On The Ship Positives for Mobility The best part of the cruise was our accessible outside stateroom (with blocked view). It had plenty of room for me to move around on my scooter and the bathroom was equally roomy and well laid out (good job Princess). Also the public accessible restrooms were roomy and well laid out. The doorways to the outdoors areas were wide and usually automatic with low thresholds.
Negatives for Mobility The hallways in the stateroom areas were wide enough for a scooter or wheelchair but were usually blocked by numerous carts used by the room attendants. This meant that I had to go up or down to one of the public decks to move fore and aft on the ship. But the ship had a “chopped up” layout. To get down to the Botticelli dining room I could only use the aft elevators
The elevators were small and with 3100 people on board usually crowded. The stairways were directly across from the elevator doors and a crewmember told me of an incident where a guest, on a scooter, backed out of an elevator and down the stairs. There were crowds of people everywhere. The Horizon Court cafeteria was always jammed packed with hungry cruisers.
None of the outside decks went all around the ship and on the top outside deck, one has to thread his way around numerous barriers to move fore and aft.
We had our dinners in the Botticelli dining room where the food was OK. The wait staff was very good and attentive. One night we ate in the Crown Grill (surcharge) were the food was good and plentiful and the wait staff very good. For breakfasts and lunches we ate at the very crowded Horizon Grill with its confusing food pods and limited food selection. In all of the dining areas the free coffee supplied was terrible (it tasted like instant). To get good coffee you had to go to the International Café. There you could buy a “Coffee Card”, $25 for 15 cups of specialty coffee. If you had a coffee card you could get a cup of regular coffee (usually $1.00) for free. Some of the sandwiches and pastries were free, some were extra charge.
You could order a free basket of fresh fruit for you stateroom.
Entertainment The four production shows by the Princess Singers and Dancers were high-energy song and dance acts of good quality presented in the Princess Theater. This theater is set up with rows of seats like a movie theater. The space adjacent to the end seats of the lower floor is reserved for the disabled to park. Even though you are parked on the side the visibility is good. The other variety acts vary in quality according to your taste. There is entertainment at many other venues, which we did not sample.

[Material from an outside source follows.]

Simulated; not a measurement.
{"material": "Sc₃In on ZnO(10-10)", "family": "contacts to zinc oxide and gallium oxide", "design": {"semiconductor": "ZnO", "face": "(10-10)", "contact": "Sc3In"}, "name": "Sc₃In on ZnO(10-10)", "semiconductor": "ZnO", "semiconductor_face": "(10-10)", "contact": "Sc3In", "contact_structure": "relaxed from COD 2310365", "contact_space_group": "P6_3/mmc", "spin": "none, so any magnetic order is left out", "terminating_element": null, "segregated_element": null, "method": "Periodic cells of alternating semiconductor and contact, each with two interfaces and its own orientation of the contact, which takes the strain. The learned potential PET-MAD chose each cell's endings and arrangement. Our DFT code then relaxed all but the semiconductor's middle in r²SCAN (PAW, 480 eV). A barrier joins r²SCAN's Fermi level to the bulk's HSE06 band edges through the electrostatic potential in that middle, with spin–orbit coupling in the valence edge. It and the interface energy are means of the cell's two interfaces. The interface energy is against the bulk semiconductor and the strained contact, whose strain energy is the learned potential's, at the chemical potentials given, which are in the middle of any range that is left free, and against the pure element for any added atoms. That with no reservoir has each cell at the potentials that favour it least, of those that the two crystals allow. A relaxation has settled once its forces are under 0.12 eV/Å and the next step promises under 0.03 eV, or once they are under 0.35 eV/Å and two steps have gained under 0.03 eV.", "check_against_measurements": {"summary": "This method failed its comparison with measurements on such contacts. Against published electron barriers of 28 contacts on ZnO and β-Ga₂O₃, it was 0.57 eV off (root mean square), and 0.28 eV too low on average. The difference between two contacts was 0.75 eV off, which is worse than the 0.25 eV of predicting none, as it makes barriers vary with the metal far more than measured ones do. Compounds and interface energies are unchecked. That comparison came before the search was made to favour stoichiometric faces, and a rerun of most of its cases was still worse than predicting none. The calculated gaps of ZnO and β-Ga₂O₃ are only 2.50 and 4.19 eV, against a measured 3.35 (as quoted in Allen's thesis, University of Canterbury, 2008) and 4.88 (as quoted by Mock et al., Physical Review B 96, 245205, 2017), so hole barriers are probably too low. So these values are this method's, and aren't known to be a real contact's.", "properties": {}}, "notes": ["every interface is clean and at 0 K; the search lets the outer 3 to 4 Å of each crystal mix, which for a reactive metal can take up most or all of the contact, as that may be only 11 Å thick", "the search is short and can miss the lowest arrangement, and the barriers have no image lowering or band bending", "the k-mesh is shifted to leave out the zone's centre, so states at a band's very edge aren't sampled; a negative barrier means that the Fermi level lies in the band, and its size is rough", "VASP supplied the band edges' small steps from the k-mesh to the true extrema, and the spin–orbit shift", "in choosing the cells, any more or less O than a stoichiometric face has was priced at whichever end of the semiconductor's range of chemical potentials favours it least"], "caution": "Some of these results are doubtful; see the notes after them.", "electron_barrier_eV": -0.3, "hole_barrier_eV": 2.8, "hse06_band_gap_eV": 2.5, "interface_energy_J_per_m2": -6.3, "interface_energy_with_no_reservoir_J_per_m2": -4.3, "values_are": "means over the cells", "cells_without_a_result": 0, "barrier_standard_error_eV": 0.22, "barrier_standard_error_is": "from the difference between a cell's two interfaces", "chemical_potentials_against_the_elements_eV": {"Zn": -1.64, "O": -1.64, "Sc": -0.24, "In": -0.73}, "cells": [{"contact_face": "(10-10)", "contact_strains_percent": [0.9, 0.7], "area_angstrom2": 33.8, "formula": "In6O36Sc18Zn30", "electron_barrier_eV": -0.15, "hole_barrier_eV": 2.65, "interface_energy_J_per_m2": -6.75, "rough_electron_barriers_at_the_semiconductors_upper_and_lower_faces_from_the_field_in_its_middle_eV": [-0.31, 0.0], "k_mesh": [6, 4, 1], "largest_force_eV_per_angstrom": 0.125, "relaxation_settled": true, "thickest_mixed_layer_angstrom": 3.8, "contact_atoms": 24, "contact_atoms_over_3.6_angstrom_from_the_semiconductors": 9, "structure_from_the_learned_potential": {"lattice_angstrom": [[0.0, 5.226, 0.0], [-6.478, 0.0, 0.0], [0.808, -2.412, 39.274]], "species": ["In", "In", "Zn", "Sc", "Sc", "O", "O", "O", "Sc", "Sc", "O", "O", "Zn", "O", "Zn", "Zn", "O", "Zn", "O", "O", "O", "Zn", "Zn", "Zn", "O", "Zn", "O", "Zn", "O", "Zn", "O", "Zn", "O", "Zn", "O", "Zn", "O", "Zn", "O", "Zn", "O", "Zn", "O", "Zn", "O", "Zn", "O", "Zn", "O", "Zn", "O", "Zn", "O", "Zn", "O", "Zn", "Zn", "O", "O", "Zn", "O", "O", "Zn", "Zn", "O", "Zn", "O", "Sc", "Sc", "Zn", "O", "O", "O", "Sc", "In", "Sc", "O", "In", "Sc", "Sc", "Sc", "Sc", "Sc", "In", "In", "Sc", "Sc", "Sc", "Sc", "Sc"], "cartesian_positions_angstrom": [[-0.951, 3.246, -15.488], [-4.003, 3.345, -15.38], [-4.375, 1.176, -13.6], [-6.03, 4.108, -13.09], [-2.703, 3.232, -12.079], [-1.14, 4.608, -12.069], [-3.278, 1.322, -11.911], [-4.5, 4.107, -11.849], [-4.669, 0.455, -10.557], [-1.641, 0.655, -10.519], [-1.735, 2.661, -10.254], [-6.39, 0.519, -9.476], [-6.113, 2.689, -9.344], [-3.154, 5.208, -9.398], [-3.597, 2.964, -9.24], [-6.47, 5.193, -7.506], [-0.024, 3.222, -7.5], [-3.22, 5.189, -7.354], [-3.243, 3.211, -7.354], [-4.873, 0.614, -6.572], [-1.581, 0.614, -6.566], [-1.601, 2.592, -6.52], [-4.9, 2.593, -6.494], [-4.862, 0.006, -4.649], [-4.864, 3.254, -4.668], [-1.614, -0.002, -4.647], [-1.616, 3.246, -4.676], [0.0, 2.62, -3.74], [0.0, 0.64, -3.74], [-3.239, 2.62, -3.74], [-3.239, 0.64, -3.74], [-3.239, 0.008, -1.87], [-3.239, 3.253, -1.87], [0.0, 0.008, -1.87], [0.0, 3.253, -1.87], [-4.858, 2.62, -0.935], [-4.858, 0.64, -0.935], [-1.619, 2.62, -0.935], [-1.619, 0.64, -0.935], [-1.619, 0.008, 0.935], [-1.619, 3.253, 0.935], [-4.858, 0.008, 0.935], [-4.858, 3.253, 0.935], [-3.239, 2.62, 1.87], [-3.239, 0.64, 1.87], [0.0, 2.62, 1.87], [0.0, 0.64, 1.87], [0.0, 0.008, 3.74], [0.0, 3.253, 3.74], [-3.239, 0.008, 3.74], [-3.239, 3.253, 3.74], [-1.616, 2.61, 4.646], [-1.617, 0.628, 4.703], [-4.861, 2.619, 4.635], [-4.86, 0.643, 4.668], [-4.891, 5.209, 6.487], [-1.602, 5.212, 6.555], [-4.878, 3.232, 6.541], [-1.598,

General The hotel staff did a very good job of keeping our stateroom clean and neat and the temperature control for the room worked well. But the public areas had a cramped feeling. Many of the shops had their wares in the aisles, which added to the congestion. Overall the ship had the feel of a Middle East bazaar with everything on sale.
Princess Port Tours In general, you had to be able to climb up into and descend from the big tour busses Princess uses for its tours. The busses all had room to stow my wheelchair. After informing the tour desk of my disability we found that they reserved two front seats for my wife and myself (very helpful). I always got help on the gangways when entering or exiting the ship
Stockholm - We visited the Vasa Museum, which is very accessible. Fascinating old ship but so dark inside the museum that my old eyes had trouble seeing it. Later went to the Royal Palace were we watched the King and his family leave the Palace for Parliament where he made the opening speech. Then watched the changing of the Guard but did not see much of the adjacent Old Town due to the hills and cobblestone. A wheelchair ride on cobblestones is ROUGH.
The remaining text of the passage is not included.